[Task directions]
After locating "A: The onset" in the listing below, copy that line and each one after it exactly, ending with the line that has "Answer: density of states within about 0.2".

(Information shown begins)

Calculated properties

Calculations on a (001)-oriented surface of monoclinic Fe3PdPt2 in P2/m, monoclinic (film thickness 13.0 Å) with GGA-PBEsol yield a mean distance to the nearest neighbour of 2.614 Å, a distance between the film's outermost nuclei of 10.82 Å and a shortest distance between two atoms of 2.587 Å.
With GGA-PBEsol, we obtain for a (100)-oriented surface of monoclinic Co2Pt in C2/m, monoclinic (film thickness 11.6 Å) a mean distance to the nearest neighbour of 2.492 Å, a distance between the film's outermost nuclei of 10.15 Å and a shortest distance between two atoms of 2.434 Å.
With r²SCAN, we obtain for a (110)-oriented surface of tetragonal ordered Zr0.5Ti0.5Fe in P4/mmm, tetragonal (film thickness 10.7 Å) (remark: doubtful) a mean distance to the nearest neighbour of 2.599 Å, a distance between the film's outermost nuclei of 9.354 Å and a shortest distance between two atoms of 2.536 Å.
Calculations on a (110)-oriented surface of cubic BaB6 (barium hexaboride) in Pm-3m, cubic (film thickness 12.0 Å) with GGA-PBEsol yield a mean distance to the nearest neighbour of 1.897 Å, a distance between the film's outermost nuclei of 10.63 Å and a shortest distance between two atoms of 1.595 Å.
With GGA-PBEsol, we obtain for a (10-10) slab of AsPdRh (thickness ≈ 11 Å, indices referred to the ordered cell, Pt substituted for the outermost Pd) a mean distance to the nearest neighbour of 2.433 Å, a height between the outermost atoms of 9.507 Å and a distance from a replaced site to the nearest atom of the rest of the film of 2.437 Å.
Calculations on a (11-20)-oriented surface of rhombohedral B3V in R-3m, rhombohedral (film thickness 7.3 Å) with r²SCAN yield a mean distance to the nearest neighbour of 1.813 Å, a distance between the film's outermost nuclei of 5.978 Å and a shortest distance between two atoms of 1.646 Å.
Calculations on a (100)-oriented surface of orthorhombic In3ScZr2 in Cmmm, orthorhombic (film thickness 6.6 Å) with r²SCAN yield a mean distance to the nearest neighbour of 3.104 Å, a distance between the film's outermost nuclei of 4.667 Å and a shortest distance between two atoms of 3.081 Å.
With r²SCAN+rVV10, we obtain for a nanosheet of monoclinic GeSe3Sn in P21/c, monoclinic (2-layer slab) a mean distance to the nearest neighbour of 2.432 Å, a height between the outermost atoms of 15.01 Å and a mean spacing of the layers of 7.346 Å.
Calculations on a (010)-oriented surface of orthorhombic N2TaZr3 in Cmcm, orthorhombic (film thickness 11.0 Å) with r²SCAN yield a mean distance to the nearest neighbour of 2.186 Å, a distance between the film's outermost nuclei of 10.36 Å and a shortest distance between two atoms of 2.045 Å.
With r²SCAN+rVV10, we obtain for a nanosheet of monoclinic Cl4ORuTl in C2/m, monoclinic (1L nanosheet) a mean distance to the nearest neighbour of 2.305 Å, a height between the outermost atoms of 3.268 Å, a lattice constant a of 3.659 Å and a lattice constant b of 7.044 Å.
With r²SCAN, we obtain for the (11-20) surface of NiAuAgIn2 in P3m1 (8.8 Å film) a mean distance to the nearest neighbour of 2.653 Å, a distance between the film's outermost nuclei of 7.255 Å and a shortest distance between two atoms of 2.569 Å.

(Information shown ends)
(Information shown begins)

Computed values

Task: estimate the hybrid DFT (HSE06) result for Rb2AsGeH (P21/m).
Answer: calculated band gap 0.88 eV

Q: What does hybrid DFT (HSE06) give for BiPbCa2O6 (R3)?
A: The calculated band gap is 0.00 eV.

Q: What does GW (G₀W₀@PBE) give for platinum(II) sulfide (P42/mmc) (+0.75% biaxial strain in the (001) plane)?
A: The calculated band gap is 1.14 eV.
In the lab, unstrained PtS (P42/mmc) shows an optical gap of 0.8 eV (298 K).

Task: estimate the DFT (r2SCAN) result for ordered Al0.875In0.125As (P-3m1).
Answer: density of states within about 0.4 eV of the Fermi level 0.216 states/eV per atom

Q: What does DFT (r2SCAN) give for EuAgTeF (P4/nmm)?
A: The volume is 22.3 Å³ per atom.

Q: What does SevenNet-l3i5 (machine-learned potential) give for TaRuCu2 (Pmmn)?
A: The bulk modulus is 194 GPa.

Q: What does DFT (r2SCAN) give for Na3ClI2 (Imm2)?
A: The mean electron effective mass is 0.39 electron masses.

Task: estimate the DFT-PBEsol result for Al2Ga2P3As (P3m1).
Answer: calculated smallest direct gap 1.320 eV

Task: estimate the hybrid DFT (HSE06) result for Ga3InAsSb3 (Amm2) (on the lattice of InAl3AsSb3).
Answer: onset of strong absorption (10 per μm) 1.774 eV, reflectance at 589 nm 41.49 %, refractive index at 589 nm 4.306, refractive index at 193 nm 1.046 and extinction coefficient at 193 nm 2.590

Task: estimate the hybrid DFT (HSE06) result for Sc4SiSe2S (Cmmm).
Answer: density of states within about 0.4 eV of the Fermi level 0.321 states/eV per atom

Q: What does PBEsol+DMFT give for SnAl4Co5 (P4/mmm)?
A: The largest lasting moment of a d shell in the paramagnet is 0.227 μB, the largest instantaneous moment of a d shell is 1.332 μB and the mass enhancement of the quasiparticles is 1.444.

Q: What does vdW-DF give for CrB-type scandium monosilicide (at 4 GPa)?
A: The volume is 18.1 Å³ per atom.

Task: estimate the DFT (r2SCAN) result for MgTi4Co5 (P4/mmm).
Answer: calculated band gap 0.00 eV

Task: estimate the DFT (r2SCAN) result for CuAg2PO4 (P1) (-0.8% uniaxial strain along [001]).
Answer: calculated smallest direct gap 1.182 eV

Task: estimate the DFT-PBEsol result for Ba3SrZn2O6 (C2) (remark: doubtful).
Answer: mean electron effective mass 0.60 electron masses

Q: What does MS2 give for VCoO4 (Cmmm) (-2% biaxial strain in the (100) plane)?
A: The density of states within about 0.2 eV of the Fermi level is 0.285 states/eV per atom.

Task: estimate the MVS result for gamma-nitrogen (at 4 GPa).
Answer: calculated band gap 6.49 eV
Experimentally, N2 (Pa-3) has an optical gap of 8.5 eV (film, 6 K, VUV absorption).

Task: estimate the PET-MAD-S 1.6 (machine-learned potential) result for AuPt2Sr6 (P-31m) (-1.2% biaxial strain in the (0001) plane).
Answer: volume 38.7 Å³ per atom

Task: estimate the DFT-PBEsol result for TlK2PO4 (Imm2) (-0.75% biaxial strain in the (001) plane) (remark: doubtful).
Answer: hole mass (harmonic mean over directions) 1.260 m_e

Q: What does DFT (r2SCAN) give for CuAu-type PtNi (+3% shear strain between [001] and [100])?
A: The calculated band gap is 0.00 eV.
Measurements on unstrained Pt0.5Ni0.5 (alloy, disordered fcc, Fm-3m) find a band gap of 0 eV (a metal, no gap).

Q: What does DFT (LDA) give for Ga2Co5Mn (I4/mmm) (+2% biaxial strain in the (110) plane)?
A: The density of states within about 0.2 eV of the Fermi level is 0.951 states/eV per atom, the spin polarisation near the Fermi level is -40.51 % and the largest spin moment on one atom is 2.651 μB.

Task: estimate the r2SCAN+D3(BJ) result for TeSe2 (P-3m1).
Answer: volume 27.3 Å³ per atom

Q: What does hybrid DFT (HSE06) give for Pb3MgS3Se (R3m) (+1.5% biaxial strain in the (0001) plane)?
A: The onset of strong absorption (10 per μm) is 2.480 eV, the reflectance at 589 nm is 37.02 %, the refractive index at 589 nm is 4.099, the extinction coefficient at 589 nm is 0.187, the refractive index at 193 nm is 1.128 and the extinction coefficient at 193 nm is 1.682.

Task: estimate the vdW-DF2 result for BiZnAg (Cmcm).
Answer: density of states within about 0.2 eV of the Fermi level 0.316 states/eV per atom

(Information shown ends)

[Worked solution]
A: The onset of strong absorption (10 per μm) is 2.480 eV, the reflectance at 589 nm is 37.02 %, the refractive index at 589 nm is 4.099, the extinction coefficient at 589 nm is 0.187, the refractive index at 193 nm is 1.128 and the extinction coefficient at 193 nm is 1.682.

Task: estimate the vdW-DF2 result for BiZnAg (Cmcm).
Answer: density of states within about 0.2 eV of the Fermi level 0.316 states/eV per atom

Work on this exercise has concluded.